Exercise description> From the entries below, output the line with "Q: What does PBEsol" and each following line up to and including the line with "A: The lattice", exactly as written.

Input data>
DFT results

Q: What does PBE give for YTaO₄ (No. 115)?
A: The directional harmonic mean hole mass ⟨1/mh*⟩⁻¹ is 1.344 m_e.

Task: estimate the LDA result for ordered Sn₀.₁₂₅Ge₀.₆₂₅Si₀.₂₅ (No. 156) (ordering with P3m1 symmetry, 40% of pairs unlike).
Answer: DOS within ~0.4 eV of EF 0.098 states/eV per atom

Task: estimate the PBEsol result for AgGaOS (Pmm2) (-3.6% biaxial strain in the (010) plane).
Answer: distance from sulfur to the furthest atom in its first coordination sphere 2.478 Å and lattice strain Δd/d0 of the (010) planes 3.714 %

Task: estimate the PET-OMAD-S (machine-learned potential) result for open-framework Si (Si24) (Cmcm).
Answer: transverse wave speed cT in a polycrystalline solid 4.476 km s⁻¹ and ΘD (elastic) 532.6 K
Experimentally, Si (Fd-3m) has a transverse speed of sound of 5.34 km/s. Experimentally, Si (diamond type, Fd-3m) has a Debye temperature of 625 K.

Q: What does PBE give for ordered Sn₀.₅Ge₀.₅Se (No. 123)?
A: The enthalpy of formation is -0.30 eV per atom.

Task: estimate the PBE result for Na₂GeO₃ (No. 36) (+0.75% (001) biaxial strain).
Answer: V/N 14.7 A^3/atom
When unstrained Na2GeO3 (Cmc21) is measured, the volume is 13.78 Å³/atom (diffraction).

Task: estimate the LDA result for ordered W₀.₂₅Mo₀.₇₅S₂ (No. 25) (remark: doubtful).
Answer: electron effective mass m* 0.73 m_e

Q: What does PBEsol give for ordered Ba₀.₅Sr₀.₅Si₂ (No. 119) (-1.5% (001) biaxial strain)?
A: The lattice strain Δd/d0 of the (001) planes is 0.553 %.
...
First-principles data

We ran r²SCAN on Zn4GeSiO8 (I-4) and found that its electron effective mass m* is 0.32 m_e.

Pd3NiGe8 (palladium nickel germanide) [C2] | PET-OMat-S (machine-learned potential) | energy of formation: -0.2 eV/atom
* * *
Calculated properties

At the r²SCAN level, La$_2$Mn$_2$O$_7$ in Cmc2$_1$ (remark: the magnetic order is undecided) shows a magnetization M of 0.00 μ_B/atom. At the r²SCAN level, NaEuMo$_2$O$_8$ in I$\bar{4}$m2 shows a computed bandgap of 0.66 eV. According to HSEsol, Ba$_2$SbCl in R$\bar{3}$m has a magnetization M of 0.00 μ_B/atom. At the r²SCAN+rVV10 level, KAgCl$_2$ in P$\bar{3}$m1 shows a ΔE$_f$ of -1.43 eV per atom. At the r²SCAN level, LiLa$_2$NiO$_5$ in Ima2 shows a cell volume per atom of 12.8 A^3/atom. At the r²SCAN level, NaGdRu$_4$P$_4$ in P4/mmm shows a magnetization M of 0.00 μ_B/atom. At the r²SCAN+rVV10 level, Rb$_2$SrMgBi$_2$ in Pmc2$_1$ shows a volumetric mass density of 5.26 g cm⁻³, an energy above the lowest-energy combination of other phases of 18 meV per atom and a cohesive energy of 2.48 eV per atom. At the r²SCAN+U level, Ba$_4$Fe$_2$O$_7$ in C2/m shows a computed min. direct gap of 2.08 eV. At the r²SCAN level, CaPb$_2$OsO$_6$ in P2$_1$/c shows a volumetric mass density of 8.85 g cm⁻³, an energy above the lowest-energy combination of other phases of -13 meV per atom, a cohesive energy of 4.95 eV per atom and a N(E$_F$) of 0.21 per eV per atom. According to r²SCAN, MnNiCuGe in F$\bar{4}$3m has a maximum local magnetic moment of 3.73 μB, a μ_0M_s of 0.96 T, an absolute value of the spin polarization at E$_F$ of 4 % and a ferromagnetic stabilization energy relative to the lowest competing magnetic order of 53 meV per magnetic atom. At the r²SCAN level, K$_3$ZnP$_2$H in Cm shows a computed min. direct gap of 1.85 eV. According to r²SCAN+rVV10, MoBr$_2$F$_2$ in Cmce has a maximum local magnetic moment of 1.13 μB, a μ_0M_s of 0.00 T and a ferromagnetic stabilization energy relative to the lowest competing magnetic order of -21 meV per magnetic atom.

Solution for this exercise>
Q: What does PBEsol give for ordered Ba₀.₅Sr₀.₅Si₂ (No. 119) (-1.5% (001) biaxial strain)?
A: The lattice strain Δd/d0 of the (001) planes is 0.553 %.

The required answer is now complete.